▸ WORK ITEM: From the column below on the theme of the president's 2012 re-election campaign, list every Washington insider named as having got in on the Freddie/Fannie profit-making, together with the description given in parentheses after each name.

▸ PASSAGE PROVIDED:
========================================

By Victor Davis Hanson
Thursday, September 13, 2012
The theme of the president's 2012 re-election campaign is
that George W. Bush left such a terrible mess that Barack Obama could hardly be
expected to clean it up in four years.
In other words, 43 months of unemployment rates above 8
percent, $5 trillion in new borrowing, $16 trillion in aggregate debt, gas
prices of nearly $4 per gallon, a dive in average family income and involvement
in two wars were all due to George Bush and simply too difficult for anyone
else to overcome. So Obama cannot be judged on his record between 2009 and
2012.
At first glance, this is a most unusual claim. Gerald
Ford followed the mess of Richard Nixon's Watergate scandal and the Arab oil
embargo. After serving for less than three years, he failed to win re-election.
His successor, Jimmy Carter, seemed to make a bad situation even worse. He
exited four years later, tagged with a high "misery index" fueled by
rampant unemployment and roaring inflation.
Ronald Reagan took office under Carter's baleful legacy
but ran for re-election successfully in 1984 based not on "Carter did
it," but on the recovery he engineered.
Bill Clinton was elected on "it's the economy,
stupid" in 1992, and he was re-elected four years later after claiming
credit for boom times. George W. Bush inherited the aftershocks of the dot.com
meltdown, and a country ill-equipped to respond to terrorist assaults after the
nonchalance of the 1980s and 1990s. Despite the 9/11 attacks, Bush was
re-elected on the themes of a good economy and a safer country.
Blaming or praising presidents for their four years of
governance is an American tradition. That is why Obama asserted at the outset
that if he could not turn around the economy, his presidency would be a
"one-term proposition."
Like all presidents, Obama inherited both positive and
negative legacies. True, there was a war in Iraq, but the surge -- which
candidate Obama opposed -- had by mid-2008 mostly won the peace. That is why
Gen. David Petraeus and Ambassador Ryan Crocker had already negotiated a
timetable for American withdrawal. Obama followed that settlement; he no more
ended the war alone than did he start it. For Obama to claim sole credit for
ending the war in Iraq would be about as fair as blaming Obama for making
things worse in Afghanistan -- given that more than twice as many Americans
have died in that war on Obama's watch than were lost during the entire eight
years of the Bush administration.
Obama did inherit a terrible economy in January 2009, but
one not quite still in full free fall from the mid-September 2008 panic --
which abruptly gave Obama a four-point lead over John McCain in the polls after
being down four points.
By Inauguration Day 2009, the gyrating stock market had
bottomed out, and the Dow Jones industrial average had not dipped below 8,000
in four months. The TARP (Troubled Assets Relief Program) rescue package had
been enacted by Bush in October 2008, stopping runs on the banks and mostly
restoring financial stability.
Blaming Bush for some of the mess is legitimate in
politics, but the housing bubble and collapse -- the catalysts for the
September meltdown -- were a bipartisan caper of pushing Freddie Mac and Fannie
Mae to underwrite risky subprime loans to the unqualified who had no business
buying homes at inflated prices. Washington insiders ranging from Clintonite
Rahm Emanuel (Obama's former chief of staff) and Franklin Raines (a Clinton
administration grandee) to Tom Donilon (the current national security advisor),
James Johnson (an Obama campaign bundler) and Jamie Gorelick (deputy attorney
general in the Clinton administration) got in on the Freddie/Fannie
profit-making despite thin banking resumes. Even with the last four months of
crisis, Bush still averaged a 5.3 unemployment rate for his eight years in
office.

========================================

▸ DATASET CONTENT:
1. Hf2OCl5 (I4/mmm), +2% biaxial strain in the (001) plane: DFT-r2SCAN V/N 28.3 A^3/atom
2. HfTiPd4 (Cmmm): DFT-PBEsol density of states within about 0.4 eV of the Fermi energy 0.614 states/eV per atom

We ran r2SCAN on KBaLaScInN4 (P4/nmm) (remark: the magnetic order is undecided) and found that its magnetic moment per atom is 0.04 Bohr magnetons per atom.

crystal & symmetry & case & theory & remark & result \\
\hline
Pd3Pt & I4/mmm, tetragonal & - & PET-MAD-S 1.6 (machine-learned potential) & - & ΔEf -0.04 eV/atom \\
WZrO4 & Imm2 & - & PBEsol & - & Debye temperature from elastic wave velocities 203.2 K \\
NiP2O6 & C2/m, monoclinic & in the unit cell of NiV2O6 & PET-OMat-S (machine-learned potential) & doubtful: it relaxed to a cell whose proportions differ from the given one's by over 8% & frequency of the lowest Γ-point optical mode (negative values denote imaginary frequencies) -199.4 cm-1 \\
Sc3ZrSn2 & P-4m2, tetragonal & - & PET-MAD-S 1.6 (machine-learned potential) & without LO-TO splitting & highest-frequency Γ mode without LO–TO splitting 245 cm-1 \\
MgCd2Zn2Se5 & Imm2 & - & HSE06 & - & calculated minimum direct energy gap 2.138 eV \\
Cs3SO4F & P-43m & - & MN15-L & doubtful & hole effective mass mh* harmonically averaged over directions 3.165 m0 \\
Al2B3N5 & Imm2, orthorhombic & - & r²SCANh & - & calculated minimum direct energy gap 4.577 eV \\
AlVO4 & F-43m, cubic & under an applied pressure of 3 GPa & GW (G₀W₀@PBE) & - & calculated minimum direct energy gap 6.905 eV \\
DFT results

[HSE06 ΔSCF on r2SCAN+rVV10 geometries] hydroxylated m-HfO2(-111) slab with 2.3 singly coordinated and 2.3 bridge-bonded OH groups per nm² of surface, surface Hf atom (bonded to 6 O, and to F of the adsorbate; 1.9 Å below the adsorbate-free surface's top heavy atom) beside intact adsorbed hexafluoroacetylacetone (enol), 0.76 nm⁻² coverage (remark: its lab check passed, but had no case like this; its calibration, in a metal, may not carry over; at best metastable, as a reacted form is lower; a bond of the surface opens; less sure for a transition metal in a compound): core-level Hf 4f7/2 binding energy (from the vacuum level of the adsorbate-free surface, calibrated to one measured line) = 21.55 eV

========================================

▸ RESPONSE TO THIS EXERCISE:
- Rahm Emanuel: Obama's former chief of staff
- Franklin Raines: a Clinton administration grandee
- Tom Donilon: the current national security advisor
- James Johnson: an Obama campaign bundler
- Jamie Gorelick: deputy attorney general in the Clinton administration